• Task statement
Keeping every line intact, print the records that follow.

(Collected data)
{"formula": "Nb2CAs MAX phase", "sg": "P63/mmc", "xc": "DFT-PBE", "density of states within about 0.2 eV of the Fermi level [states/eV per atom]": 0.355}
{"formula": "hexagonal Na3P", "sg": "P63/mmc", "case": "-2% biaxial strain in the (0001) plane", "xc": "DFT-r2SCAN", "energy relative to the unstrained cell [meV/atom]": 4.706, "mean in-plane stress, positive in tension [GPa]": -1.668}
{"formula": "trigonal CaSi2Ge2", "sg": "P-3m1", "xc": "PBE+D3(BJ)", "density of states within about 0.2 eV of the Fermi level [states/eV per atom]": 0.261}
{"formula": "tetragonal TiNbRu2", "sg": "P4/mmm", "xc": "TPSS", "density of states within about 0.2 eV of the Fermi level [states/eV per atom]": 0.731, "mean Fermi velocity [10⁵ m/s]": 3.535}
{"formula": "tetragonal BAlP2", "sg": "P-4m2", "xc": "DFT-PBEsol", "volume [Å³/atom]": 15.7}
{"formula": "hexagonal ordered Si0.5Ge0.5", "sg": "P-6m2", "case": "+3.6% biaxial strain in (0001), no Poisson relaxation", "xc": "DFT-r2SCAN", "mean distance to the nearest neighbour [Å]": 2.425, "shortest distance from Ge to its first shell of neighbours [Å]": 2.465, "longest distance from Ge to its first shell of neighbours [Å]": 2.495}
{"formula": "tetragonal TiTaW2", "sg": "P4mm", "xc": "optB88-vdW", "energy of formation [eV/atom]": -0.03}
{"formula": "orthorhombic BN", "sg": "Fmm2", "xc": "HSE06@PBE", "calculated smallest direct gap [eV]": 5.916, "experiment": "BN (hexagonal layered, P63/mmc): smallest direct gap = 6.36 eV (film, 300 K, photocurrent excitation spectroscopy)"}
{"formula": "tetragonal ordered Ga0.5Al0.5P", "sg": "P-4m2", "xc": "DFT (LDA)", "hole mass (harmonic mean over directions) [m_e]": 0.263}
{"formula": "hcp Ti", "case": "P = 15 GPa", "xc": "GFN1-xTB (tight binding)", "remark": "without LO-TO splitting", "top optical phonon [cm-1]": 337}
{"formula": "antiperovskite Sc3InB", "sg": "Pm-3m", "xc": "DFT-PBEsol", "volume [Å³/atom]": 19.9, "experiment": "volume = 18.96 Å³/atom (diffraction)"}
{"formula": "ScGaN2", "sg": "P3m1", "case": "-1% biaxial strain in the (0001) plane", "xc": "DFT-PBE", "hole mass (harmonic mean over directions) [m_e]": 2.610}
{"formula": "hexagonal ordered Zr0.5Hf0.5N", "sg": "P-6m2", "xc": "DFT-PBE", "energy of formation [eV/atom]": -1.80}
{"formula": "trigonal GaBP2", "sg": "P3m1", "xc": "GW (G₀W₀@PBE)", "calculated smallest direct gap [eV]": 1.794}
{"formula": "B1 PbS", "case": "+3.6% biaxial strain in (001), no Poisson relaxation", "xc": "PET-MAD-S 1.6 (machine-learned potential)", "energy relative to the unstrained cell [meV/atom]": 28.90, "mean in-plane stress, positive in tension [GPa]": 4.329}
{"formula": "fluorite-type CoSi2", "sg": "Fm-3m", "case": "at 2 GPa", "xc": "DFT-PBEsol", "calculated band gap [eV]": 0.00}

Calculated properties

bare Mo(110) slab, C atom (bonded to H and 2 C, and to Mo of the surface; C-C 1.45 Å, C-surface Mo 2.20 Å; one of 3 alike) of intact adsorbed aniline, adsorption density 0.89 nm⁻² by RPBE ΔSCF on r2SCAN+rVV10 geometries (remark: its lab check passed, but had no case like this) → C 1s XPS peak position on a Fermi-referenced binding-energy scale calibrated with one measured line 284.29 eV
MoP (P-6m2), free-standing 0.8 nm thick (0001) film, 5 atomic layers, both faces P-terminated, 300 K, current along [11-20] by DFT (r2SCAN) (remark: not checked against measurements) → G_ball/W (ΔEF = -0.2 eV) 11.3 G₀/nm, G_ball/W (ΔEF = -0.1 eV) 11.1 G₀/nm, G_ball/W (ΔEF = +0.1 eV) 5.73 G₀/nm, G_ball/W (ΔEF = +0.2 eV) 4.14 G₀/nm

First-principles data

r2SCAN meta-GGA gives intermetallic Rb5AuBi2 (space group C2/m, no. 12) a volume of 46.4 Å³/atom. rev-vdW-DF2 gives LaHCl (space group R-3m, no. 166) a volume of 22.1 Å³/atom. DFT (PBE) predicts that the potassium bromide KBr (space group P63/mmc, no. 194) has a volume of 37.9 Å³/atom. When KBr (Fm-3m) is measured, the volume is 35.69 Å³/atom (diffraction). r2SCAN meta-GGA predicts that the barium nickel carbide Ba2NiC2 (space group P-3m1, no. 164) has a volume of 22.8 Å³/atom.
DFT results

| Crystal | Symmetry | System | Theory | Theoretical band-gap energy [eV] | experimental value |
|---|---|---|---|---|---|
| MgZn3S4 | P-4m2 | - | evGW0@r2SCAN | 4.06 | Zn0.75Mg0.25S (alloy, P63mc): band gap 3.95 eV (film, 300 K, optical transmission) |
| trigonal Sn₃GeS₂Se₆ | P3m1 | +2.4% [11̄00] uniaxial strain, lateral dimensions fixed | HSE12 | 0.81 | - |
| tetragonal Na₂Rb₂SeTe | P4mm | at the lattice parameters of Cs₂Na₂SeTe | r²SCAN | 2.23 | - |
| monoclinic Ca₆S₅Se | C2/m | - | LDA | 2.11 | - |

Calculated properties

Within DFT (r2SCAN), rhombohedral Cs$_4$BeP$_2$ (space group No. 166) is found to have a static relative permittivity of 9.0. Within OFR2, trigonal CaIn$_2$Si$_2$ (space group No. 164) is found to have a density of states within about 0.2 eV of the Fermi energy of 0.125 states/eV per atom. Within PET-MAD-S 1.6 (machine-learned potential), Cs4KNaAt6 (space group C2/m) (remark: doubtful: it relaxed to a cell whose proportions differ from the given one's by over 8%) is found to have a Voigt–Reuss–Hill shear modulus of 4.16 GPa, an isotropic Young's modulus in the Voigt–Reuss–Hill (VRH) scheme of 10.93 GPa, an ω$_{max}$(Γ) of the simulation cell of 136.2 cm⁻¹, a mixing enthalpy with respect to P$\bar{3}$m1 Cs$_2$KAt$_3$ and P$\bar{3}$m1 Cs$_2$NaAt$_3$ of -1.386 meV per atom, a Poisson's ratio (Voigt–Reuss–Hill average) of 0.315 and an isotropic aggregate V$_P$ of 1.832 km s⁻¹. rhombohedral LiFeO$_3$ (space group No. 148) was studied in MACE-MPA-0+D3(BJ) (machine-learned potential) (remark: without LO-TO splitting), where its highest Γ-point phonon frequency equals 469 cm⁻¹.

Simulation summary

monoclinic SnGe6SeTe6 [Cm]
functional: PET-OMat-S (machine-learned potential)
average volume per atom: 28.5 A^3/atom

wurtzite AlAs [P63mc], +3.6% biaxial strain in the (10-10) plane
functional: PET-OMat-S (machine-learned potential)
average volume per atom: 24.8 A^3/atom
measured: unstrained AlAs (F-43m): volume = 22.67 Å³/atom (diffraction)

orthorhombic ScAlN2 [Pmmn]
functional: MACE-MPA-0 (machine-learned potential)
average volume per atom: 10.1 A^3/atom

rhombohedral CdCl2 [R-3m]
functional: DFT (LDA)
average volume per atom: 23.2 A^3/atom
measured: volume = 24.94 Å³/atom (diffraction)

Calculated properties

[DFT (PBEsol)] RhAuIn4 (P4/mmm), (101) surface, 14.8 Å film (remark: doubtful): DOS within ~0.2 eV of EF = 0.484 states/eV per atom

• Result for this task
{"formula": "Nb2CAs MAX phase", "sg": "P63/mmc", "xc": "DFT-PBE", "density of states within about 0.2 eV of the Fermi level [states/eV per atom]": 0.355}
{"formula": "hexagonal Na3P", "sg": "P63/mmc", "case": "-2% biaxial strain in the (0001) plane", "xc": "DFT-r2SCAN", "energy relative to the unstrained cell [meV/atom]": 4.706, "mean in-plane stress, positive in tension [GPa]": -1.668}
{"formula": "trigonal CaSi2Ge2", "sg": "P-3m1", "xc": "PBE+D3(BJ)", "density of states within about 0.2 eV of the Fermi level [states/eV per atom]": 0.261}
{"formula": "tetragonal TiNbRu2", "sg": "P4/mmm", "xc": "TPSS", "density of states within about 0.2 eV of the Fermi level [states/eV per atom]": 0.731, "mean Fermi velocity [10⁵ m/s]": 3.535}
{"formula": "tetragonal BAlP2", "sg": "P-4m2", "xc": "DFT-PBEsol", "volume [Å³/atom]": 15.7}
{"formula": "hexagonal ordered Si0.5Ge0.5", "sg": "P-6m2", "case": "+3.6% biaxial strain in (0001), no Poisson relaxation", "xc": "DFT-r2SCAN", "mean distance to the nearest neighbour [Å]": 2.425, "shortest distance from Ge to its first shell of neighbours [Å]": 2.465, "longest distance from Ge to its first shell of neighbours [Å]": 2.495}
{"formula": "tetragonal TiTaW2", "sg": "P4mm", "xc": "optB88-vdW", "energy of formation [eV/atom]": -0.03}
{"formula": "orthorhombic BN", "sg": "Fmm2", "xc": "HSE06@PBE", "calculated smallest direct gap [eV]": 5.916, "experiment": "BN (hexagonal layered, P63/mmc): smallest direct gap = 6.36 eV (film, 300 K, photocurrent excitation spectroscopy)"}
{"formula": "tetragonal ordered Ga0.5Al0.5P", "sg": "P-4m2", "xc": "DFT (LDA)", "hole mass (harmonic mean over directions) [m_e]": 0.263}
{"formula": "hcp Ti", "case": "P = 15 GPa", "xc": "GFN1-xTB (tight binding)", "remark": "without LO-TO splitting", "top optical phonon [cm-1]": 337}
{"formula": "antiperovskite Sc3InB", "sg": "Pm-3m", "xc": "DFT-PBEsol", "volume [Å³/atom]": 19.9, "experiment": "volume = 18.96 Å³/atom (diffraction)"}
{"formula": "ScGaN2", "sg": "P3m1", "case": "-1% biaxial strain in the (0001) plane", "xc": "DFT-PBE", "hole mass (harmonic mean over directions) [m_e]": 2.610}
{"formula": "hexagonal ordered Zr0.5Hf0.5N", "sg": "P-6m2", "xc": "DFT-PBE", "energy of formation [eV/atom]": -1.80}
{"formula": "trigonal GaBP2", "sg": "P3m1", "xc": "GW (G₀W₀@PBE)", "calculated smallest direct gap [eV]": 1.794}
{"formula": "B1 PbS", "case": "+3.6% biaxial strain in (001), no Poisson relaxation", "xc": "PET-MAD-S 1.6 (machine-learned potential)", "energy relative to the unstrained cell [meV/atom]": 28.90, "mean in-plane stress, positive in tension [GPa]": 4.329}
{"formula": "fluorite-type CoSi2", "sg": "Fm-3m", "case": "at 2 GPa", "xc": "DFT-PBEsol", "calculated band gap [eV]": 0.00}

Calculated properties

bare Mo(110) slab, C atom (bonded to H and 2 C, and to Mo of the surface; C-C 1.45 Å, C-surface Mo 2.20 Å; one of 3 alike) of intact adsorbed aniline, adsorption density 0.89 nm⁻² by RPBE ΔSCF on r2SCAN+rVV10 geometries (remark: its lab check passed, but had no case like this) → C 1s XPS peak position on a Fermi-referenced binding-energy scale calibrated with one measured line 284.29 eV
MoP (P-6m2), free-standing 0.8 nm thick (0001) film, 5 atomic layers, both faces P-terminated, 300 K, current along [11-20] by DFT (r2SCAN) (remark: not checked against measurements) → G_ball/W (ΔEF = -0.2 eV) 11.3 G₀/nm, G_ball/W (ΔEF = -0.1 eV) 11.1 G₀/nm, G_ball/W (ΔEF = +0.1 eV) 5.73 G₀/nm, G_ball/W (ΔEF = +0.2 eV) 4.14 G₀/nm

First-principles data

r2SCAN meta-GGA gives intermetallic Rb5AuBi2 (space group C2/m, no. 12) a volume of 46.4 Å³/atom. rev-vdW-DF2 gives LaHCl (space group R-3m, no. 166) a volume of 22.1 Å³/atom. DFT (PBE) predicts that the potassium bromide KBr (space group P63/mmc, no. 194) has a volume of 37.9 Å³/atom. When KBr (Fm-3m) is measured, the volume is 35.69 Å³/atom (diffraction). r2SCAN meta-GGA predicts that the barium nickel carbide Ba2NiC2 (space group P-3m1, no. 164) has a volume of 22.8 Å³/atom.
DFT results

| Crystal | Symmetry | System | Theory | Theoretical band-gap energy [eV] | experimental value |
|---|---|---|---|---|---|
| MgZn3S4 | P-4m2 | - | evGW0@r2SCAN | 4.06 | Zn0.75Mg0.25S (alloy, P63mc): band gap 3.95 eV (film, 300 K, optical transmission) |
| trigonal Sn₃GeS₂Se₆ | P3m1 | +2.4% [11̄00] uniaxial strain, lateral dimensions fixed | HSE12 | 0.81 | - |
| tetragonal Na₂Rb₂SeTe | P4mm | at the lattice parameters of Cs₂Na₂SeTe | r²SCAN | 2.23 | - |
| monoclinic Ca₆S₅Se | C2/m | - | LDA | 2.11 | - |

Calculated properties

Within DFT (r2SCAN), rhombohedral Cs$_4$BeP$_2$ (space group No. 166) is found to have a static relative permittivity of 9.0. Within OFR2, trigonal CaIn$_2$Si$_2$ (space group No. 164) is found to have a density of states within about 0.2 eV of the Fermi energy of 0.125 states/eV per atom. Within PET-MAD-S 1.6 (machine-learned potential), Cs4KNaAt6 (space group C2/m) (remark: doubtful: it relaxed to a cell whose proportions differ from the given one's by over 8%) is found to have a Voigt–Reuss–Hill shear modulus of 4.16 GPa, an isotropic Young's modulus in the Voigt–Reuss–Hill (VRH) scheme of 10.93 GPa, an ω$_{max}$(Γ) of the simulation cell of 136.2 cm⁻¹, a mixing enthalpy with respect to P$\bar{3}$m1 Cs$_2$KAt$_3$ and P$\bar{3}$m1 Cs$_2$NaAt$_3$ of -1.386 meV per atom, a Poisson's ratio (Voigt–Reuss–Hill average) of 0.315 and an isotropic aggregate V$_P$ of 1.832 km s⁻¹. rhombohedral LiFeO$_3$ (space group No. 148) was studied in MACE-MPA-0+D3(BJ) (machine-learned potential) (remark: without LO-TO splitting), where its highest Γ-point phonon frequency equals 469 cm⁻¹.

Simulation summary

monoclinic SnGe6SeTe6 [Cm]
functional: PET-OMat-S (machine-learned potential)
average volume per atom: 28.5 A^3/atom

wurtzite AlAs [P63mc], +3.6% biaxial strain in the (10-10) plane
functional: PET-OMat-S (machine-learned potential)
average volume per atom: 24.8 A^3/atom
measured: unstrained AlAs (F-43m): volume = 22.67 Å³/atom (diffraction)

orthorhombic ScAlN2 [Pmmn]
functional: MACE-MPA-0 (machine-learned potential)
average volume per atom: 10.1 A^3/atom

rhombohedral CdCl2 [R-3m]
functional: DFT (LDA)
average volume per atom: 23.2 A^3/atom
measured: volume = 24.94 Å³/atom (diffraction)

Calculated properties

[DFT (PBEsol)] RhAuIn4 (P4/mmm), (101) surface, 14.8 Å film (remark: doubtful): DOS within ~0.2 eV of EF = 0.484 states/eV per atom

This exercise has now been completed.